(What the exercise asks): Below is a listing; restate from it, character for character, the lines beginning at the line holding "O 3.448 6.298 5.634" and ending at the line holding "Si 2.324 10.276 11.546", both included.

::::::

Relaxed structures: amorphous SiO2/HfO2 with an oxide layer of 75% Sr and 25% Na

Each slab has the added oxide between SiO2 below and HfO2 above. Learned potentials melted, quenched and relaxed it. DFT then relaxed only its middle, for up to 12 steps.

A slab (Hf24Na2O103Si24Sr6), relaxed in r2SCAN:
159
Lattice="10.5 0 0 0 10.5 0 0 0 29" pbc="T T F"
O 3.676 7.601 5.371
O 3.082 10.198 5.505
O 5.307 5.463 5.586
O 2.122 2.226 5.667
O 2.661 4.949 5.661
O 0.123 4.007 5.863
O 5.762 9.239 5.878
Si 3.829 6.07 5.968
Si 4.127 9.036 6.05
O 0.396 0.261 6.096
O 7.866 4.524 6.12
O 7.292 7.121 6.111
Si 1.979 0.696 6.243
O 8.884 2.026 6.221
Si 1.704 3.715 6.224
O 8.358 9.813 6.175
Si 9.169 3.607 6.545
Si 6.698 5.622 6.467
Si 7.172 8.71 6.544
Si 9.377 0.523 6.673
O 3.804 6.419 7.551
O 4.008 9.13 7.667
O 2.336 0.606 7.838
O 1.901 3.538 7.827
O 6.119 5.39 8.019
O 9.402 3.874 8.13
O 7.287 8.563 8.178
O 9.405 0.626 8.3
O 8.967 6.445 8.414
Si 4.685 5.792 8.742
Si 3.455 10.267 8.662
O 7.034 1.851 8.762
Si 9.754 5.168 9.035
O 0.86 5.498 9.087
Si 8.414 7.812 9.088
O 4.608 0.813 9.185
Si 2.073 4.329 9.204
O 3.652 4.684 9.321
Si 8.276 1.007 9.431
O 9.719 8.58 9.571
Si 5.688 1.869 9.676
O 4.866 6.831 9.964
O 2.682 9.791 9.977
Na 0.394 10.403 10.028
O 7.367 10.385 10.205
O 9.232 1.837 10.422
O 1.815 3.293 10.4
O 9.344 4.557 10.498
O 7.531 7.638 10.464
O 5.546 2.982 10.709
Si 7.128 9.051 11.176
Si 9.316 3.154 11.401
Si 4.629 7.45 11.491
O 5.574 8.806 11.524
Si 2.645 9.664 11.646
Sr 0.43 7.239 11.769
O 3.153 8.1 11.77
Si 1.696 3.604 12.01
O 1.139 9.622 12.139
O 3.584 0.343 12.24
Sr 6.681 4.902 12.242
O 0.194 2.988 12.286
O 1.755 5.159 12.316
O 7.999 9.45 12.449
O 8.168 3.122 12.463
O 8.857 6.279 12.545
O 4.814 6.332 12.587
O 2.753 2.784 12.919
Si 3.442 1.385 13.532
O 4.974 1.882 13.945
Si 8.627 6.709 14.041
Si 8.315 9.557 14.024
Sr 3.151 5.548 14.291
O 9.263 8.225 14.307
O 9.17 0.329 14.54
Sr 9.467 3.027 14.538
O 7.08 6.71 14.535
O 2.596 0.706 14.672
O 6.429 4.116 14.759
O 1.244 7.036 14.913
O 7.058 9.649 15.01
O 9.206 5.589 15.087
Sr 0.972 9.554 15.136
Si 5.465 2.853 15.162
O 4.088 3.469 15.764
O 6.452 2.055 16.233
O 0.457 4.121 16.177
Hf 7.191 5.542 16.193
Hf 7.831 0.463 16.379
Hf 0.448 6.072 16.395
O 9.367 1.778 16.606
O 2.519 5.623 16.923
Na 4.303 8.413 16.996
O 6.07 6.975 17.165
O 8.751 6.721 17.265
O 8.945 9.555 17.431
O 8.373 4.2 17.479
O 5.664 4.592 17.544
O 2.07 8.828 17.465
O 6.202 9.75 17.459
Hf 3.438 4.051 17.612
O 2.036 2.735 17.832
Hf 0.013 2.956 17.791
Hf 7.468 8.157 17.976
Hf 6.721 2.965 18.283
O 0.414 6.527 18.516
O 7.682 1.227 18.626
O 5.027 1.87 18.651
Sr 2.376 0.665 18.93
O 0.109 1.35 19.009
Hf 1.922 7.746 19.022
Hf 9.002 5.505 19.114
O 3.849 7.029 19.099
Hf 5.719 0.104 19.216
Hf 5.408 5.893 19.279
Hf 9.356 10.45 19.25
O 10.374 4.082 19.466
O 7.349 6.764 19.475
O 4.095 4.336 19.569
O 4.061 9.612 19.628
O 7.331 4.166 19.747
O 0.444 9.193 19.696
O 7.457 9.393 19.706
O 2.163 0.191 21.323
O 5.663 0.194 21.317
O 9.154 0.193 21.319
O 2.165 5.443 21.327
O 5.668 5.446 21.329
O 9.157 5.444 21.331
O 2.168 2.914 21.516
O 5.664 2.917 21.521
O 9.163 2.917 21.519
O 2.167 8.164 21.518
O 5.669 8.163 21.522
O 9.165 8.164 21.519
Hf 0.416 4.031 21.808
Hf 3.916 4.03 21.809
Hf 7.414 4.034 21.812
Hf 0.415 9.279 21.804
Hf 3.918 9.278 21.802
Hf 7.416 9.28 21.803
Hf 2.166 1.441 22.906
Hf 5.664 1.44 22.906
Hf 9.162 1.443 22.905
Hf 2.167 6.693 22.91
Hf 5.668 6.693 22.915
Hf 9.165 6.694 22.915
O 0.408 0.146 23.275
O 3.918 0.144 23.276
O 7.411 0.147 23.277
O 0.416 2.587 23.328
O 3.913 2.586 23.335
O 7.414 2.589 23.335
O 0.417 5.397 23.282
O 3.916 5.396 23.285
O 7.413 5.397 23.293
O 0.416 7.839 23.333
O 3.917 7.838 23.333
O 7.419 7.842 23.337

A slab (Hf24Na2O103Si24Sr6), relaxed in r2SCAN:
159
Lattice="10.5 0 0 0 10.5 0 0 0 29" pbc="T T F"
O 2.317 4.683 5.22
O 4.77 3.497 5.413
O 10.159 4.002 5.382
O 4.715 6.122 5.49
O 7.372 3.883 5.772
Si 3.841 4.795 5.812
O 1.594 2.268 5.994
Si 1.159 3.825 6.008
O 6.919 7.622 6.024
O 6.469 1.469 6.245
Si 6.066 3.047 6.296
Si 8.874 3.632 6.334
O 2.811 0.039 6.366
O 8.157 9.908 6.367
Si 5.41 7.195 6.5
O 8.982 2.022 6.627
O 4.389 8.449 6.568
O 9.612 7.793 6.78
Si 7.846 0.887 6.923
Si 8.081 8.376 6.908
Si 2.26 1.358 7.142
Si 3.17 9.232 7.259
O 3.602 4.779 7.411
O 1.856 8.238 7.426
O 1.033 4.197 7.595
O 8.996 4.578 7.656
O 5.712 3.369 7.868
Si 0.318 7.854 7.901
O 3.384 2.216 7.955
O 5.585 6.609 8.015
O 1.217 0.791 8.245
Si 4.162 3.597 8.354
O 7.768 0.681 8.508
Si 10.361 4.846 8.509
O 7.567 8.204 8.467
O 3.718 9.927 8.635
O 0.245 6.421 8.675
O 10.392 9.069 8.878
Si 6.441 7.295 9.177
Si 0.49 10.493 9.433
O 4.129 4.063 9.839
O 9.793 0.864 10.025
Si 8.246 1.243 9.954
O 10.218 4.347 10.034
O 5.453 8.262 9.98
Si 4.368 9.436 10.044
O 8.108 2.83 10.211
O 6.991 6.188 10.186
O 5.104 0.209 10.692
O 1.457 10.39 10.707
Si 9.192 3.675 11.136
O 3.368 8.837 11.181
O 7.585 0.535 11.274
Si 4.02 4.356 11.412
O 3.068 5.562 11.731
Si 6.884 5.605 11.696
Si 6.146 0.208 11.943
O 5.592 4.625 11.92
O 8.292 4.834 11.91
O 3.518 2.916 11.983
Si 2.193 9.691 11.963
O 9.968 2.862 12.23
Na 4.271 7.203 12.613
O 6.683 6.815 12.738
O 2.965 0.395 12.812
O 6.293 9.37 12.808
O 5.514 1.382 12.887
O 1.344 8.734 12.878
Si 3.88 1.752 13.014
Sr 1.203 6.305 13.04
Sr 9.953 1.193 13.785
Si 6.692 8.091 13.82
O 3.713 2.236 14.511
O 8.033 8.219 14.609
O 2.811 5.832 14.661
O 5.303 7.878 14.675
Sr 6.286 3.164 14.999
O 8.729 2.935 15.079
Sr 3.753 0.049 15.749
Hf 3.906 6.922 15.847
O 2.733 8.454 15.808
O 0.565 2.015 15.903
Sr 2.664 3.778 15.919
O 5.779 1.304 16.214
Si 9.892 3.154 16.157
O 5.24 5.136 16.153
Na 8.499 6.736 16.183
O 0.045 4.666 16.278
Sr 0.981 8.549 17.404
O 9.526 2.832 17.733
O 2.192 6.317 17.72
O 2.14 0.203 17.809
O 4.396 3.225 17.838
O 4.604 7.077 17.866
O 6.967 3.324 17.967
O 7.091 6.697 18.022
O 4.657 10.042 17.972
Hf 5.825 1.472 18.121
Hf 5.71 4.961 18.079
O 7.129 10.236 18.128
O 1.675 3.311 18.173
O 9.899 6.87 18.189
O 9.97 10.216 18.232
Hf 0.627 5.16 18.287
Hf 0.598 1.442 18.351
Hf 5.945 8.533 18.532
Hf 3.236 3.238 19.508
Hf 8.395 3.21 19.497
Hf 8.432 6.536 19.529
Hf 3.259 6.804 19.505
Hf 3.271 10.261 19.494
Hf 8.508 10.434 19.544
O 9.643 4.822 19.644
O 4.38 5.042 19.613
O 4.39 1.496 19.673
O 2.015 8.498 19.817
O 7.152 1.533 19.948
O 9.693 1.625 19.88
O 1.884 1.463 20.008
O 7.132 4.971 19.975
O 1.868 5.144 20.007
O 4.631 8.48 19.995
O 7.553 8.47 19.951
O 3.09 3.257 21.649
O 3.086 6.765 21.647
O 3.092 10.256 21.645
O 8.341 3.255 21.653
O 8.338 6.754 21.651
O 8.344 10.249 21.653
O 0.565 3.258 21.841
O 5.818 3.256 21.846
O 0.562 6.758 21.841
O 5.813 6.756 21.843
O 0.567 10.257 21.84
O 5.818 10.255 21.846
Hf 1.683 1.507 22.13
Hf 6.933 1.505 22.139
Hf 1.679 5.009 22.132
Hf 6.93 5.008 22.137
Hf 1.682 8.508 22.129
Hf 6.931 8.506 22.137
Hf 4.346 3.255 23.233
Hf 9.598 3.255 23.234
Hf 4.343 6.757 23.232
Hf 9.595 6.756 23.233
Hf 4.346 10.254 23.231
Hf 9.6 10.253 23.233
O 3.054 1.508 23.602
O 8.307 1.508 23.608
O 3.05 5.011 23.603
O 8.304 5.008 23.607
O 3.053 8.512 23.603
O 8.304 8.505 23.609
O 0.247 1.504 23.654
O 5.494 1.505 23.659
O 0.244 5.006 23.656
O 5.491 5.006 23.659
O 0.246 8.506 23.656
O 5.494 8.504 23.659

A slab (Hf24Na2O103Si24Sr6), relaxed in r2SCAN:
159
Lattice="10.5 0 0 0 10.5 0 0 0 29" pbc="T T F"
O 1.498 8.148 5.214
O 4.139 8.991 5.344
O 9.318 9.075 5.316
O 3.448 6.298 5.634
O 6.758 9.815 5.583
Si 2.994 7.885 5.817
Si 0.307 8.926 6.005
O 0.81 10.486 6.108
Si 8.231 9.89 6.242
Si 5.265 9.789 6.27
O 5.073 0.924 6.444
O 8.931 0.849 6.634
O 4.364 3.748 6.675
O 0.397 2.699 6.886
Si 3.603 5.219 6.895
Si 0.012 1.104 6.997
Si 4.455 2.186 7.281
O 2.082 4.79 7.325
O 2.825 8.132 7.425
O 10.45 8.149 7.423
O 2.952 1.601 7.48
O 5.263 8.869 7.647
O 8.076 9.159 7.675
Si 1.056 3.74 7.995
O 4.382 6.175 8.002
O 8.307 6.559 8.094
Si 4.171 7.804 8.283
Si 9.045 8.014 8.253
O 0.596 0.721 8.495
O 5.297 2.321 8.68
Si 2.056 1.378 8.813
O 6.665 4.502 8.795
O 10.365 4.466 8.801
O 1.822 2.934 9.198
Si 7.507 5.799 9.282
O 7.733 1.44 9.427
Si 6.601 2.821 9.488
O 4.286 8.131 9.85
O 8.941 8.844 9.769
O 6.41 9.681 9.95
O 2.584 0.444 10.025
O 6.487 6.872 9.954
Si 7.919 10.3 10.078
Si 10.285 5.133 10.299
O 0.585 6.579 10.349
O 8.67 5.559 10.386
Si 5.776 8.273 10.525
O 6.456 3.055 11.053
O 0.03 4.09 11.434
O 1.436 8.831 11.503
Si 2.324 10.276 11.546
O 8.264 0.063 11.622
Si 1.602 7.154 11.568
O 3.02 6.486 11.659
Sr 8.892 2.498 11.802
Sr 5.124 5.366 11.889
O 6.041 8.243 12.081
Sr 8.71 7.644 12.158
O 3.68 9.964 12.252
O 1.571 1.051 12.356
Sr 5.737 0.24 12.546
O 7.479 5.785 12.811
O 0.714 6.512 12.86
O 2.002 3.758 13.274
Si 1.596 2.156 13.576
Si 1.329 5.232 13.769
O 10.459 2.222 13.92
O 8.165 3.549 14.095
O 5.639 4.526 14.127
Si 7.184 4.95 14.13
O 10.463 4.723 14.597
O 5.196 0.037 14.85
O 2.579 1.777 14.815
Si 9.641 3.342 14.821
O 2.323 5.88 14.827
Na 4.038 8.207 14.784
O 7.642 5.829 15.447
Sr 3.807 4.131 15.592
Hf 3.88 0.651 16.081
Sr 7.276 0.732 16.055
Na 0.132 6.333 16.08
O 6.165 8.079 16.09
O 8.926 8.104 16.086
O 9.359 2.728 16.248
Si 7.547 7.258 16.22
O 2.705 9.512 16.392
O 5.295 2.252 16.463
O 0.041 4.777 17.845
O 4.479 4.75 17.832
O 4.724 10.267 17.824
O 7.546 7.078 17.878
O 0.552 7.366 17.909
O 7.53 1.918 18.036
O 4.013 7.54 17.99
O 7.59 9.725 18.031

::::::

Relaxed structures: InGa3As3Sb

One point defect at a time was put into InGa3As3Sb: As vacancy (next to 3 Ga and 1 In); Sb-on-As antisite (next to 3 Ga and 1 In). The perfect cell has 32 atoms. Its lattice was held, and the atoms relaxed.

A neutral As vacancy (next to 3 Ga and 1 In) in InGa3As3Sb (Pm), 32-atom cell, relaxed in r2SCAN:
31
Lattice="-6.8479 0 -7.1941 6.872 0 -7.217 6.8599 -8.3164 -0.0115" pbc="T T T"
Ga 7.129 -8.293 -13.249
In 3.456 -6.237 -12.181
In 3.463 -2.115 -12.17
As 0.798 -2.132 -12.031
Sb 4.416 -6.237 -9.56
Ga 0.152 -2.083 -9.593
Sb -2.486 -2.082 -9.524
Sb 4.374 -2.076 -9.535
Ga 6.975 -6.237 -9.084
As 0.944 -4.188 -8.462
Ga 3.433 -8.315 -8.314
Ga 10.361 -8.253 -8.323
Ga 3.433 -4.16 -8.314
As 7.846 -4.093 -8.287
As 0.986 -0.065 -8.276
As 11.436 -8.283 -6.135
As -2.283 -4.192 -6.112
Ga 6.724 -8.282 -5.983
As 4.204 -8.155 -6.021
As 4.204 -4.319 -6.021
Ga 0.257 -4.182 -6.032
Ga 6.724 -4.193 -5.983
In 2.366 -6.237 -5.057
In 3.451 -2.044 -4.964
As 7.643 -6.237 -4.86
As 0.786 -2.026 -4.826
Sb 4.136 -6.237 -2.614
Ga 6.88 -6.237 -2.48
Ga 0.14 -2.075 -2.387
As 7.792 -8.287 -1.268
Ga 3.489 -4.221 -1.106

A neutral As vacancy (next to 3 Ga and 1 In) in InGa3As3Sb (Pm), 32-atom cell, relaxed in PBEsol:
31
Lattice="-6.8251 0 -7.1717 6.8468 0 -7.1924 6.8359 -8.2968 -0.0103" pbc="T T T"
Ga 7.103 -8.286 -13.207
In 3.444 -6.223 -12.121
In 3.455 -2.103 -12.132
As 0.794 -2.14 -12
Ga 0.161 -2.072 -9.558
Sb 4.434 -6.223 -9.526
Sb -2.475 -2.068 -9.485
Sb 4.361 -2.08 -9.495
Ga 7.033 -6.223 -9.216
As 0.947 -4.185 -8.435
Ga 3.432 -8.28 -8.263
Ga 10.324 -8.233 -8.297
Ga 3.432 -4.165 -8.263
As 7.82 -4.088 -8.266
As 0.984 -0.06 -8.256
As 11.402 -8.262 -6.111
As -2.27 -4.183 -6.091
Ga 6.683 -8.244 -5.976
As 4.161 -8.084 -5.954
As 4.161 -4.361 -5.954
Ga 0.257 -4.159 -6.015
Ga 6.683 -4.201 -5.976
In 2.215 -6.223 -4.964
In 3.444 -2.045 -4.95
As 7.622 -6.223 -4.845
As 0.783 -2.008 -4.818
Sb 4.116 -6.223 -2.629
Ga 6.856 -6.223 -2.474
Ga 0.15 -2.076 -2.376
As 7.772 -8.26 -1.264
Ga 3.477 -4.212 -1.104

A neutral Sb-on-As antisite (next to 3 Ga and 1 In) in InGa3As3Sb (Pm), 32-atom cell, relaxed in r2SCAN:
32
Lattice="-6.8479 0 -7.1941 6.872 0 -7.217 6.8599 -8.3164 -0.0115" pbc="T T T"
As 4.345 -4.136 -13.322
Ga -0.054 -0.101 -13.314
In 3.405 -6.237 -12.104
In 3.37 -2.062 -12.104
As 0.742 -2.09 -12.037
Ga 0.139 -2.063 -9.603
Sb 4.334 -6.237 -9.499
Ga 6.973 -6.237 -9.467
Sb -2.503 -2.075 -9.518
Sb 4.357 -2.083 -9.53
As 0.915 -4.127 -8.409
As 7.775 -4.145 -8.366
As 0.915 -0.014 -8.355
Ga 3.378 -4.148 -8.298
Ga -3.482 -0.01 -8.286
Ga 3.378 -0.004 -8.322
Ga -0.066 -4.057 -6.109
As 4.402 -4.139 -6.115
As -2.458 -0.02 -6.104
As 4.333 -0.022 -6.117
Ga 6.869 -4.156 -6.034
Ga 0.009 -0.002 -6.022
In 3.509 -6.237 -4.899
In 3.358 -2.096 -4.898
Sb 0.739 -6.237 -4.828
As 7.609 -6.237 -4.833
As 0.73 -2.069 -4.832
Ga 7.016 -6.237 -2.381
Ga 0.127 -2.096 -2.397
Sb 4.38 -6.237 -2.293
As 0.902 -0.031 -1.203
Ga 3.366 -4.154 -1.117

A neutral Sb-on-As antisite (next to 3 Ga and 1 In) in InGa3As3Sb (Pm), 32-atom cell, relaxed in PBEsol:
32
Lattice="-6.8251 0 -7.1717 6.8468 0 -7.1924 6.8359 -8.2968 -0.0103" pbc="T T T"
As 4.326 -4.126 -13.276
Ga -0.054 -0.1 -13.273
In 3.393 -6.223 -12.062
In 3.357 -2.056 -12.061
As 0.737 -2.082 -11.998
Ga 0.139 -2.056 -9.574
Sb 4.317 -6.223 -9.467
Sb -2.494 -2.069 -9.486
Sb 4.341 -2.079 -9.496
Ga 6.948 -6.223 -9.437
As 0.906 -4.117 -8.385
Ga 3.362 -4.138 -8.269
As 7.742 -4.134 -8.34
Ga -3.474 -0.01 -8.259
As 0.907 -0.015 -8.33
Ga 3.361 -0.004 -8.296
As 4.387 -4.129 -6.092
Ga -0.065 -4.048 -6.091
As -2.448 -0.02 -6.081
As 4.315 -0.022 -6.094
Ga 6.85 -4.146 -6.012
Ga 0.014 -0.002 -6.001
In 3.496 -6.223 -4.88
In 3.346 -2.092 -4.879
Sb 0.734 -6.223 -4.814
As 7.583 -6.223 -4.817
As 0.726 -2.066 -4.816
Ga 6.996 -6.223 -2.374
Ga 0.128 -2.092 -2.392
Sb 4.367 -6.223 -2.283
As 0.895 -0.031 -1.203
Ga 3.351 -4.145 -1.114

::::::

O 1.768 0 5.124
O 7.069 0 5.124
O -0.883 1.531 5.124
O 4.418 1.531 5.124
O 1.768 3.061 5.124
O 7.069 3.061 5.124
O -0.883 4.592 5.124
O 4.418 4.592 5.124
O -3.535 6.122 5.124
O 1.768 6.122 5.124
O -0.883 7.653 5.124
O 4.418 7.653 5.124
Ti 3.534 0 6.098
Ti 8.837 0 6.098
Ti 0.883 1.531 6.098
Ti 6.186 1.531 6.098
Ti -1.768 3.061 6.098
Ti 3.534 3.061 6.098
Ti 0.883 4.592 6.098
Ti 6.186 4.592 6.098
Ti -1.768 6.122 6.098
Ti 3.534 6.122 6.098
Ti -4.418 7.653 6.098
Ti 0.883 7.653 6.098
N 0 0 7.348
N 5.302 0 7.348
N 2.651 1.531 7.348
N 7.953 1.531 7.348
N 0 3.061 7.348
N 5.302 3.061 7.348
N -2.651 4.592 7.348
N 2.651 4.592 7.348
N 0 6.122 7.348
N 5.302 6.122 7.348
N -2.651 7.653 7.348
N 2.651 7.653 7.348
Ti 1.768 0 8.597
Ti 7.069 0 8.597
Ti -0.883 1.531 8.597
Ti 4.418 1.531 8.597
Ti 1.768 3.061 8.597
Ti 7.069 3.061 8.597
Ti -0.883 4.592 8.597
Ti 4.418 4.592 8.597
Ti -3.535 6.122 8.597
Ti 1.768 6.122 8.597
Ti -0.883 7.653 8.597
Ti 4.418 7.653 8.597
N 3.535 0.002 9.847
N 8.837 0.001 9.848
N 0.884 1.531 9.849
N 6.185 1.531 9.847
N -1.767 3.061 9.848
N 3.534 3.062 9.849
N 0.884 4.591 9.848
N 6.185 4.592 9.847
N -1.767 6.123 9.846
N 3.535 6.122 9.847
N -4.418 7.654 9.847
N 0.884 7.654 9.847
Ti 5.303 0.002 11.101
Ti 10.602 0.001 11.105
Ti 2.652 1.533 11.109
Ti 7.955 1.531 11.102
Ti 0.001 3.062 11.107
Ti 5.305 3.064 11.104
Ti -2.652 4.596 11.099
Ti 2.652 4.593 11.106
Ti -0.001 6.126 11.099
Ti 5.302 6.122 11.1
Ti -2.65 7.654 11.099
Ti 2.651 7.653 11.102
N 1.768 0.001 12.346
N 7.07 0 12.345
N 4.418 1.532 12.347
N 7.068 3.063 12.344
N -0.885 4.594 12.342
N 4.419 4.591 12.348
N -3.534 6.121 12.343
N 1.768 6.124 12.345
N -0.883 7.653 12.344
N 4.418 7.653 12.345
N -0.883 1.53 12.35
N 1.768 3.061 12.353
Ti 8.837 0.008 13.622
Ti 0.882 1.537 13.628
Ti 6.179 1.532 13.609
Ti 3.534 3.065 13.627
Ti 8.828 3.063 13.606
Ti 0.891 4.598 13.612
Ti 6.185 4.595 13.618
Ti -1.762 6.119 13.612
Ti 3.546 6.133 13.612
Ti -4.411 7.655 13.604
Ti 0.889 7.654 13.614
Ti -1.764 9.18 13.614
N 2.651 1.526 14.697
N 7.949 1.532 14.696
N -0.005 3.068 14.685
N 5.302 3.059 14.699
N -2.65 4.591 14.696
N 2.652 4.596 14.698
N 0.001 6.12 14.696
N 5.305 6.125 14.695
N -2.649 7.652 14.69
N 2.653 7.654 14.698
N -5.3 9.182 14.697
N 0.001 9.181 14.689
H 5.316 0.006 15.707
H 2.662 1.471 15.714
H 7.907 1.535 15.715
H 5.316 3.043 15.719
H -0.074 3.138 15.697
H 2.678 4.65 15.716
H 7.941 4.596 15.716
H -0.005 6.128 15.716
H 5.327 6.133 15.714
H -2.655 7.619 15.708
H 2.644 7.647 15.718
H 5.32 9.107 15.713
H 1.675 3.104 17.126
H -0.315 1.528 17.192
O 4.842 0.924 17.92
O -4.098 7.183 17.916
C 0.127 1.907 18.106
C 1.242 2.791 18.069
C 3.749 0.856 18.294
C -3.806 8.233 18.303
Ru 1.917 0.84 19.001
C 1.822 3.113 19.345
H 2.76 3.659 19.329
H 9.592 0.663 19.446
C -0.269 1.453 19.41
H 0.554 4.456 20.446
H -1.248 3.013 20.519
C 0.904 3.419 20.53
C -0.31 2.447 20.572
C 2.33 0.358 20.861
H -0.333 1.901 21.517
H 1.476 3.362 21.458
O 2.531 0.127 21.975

::::::

(Problem solution):
O 3.448 6.298 5.634
O 6.758 9.815 5.583
Si 2.994 7.885 5.817
Si 0.307 8.926 6.005
O 0.81 10.486 6.108
Si 8.231 9.89 6.242
Si 5.265 9.789 6.27
O 5.073 0.924 6.444
O 8.931 0.849 6.634
O 4.364 3.748 6.675
O 0.397 2.699 6.886
Si 3.603 5.219 6.895
Si 0.012 1.104 6.997
Si 4.455 2.186 7.281
O 2.082 4.79 7.325
O 2.825 8.132 7.425
O 10.45 8.149 7.423
O 2.952 1.601 7.48
O 5.263 8.869 7.647
O 8.076 9.159 7.675
Si 1.056 3.74 7.995
O 4.382 6.175 8.002
O 8.307 6.559 8.094
Si 4.171 7.804 8.283
Si 9.045 8.014 8.253
O 0.596 0.721 8.495
O 5.297 2.321 8.68
Si 2.056 1.378 8.813
O 6.665 4.502 8.795
O 10.365 4.466 8.801
O 1.822 2.934 9.198
Si 7.507 5.799 9.282
O 7.733 1.44 9.427
Si 6.601 2.821 9.488
O 4.286 8.131 9.85
O 8.941 8.844 9.769
O 6.41 9.681 9.95
O 2.584 0.444 10.025
O 6.487 6.872 9.954
Si 7.919 10.3 10.078
Si 10.285 5.133 10.299
O 0.585 6.579 10.349
O 8.67 5.559 10.386
Si 5.776 8.273 10.525
O 6.456 3.055 11.053
O 0.03 4.09 11.434
O 1.436 8.831 11.503
Si 2.324 10.276 11.546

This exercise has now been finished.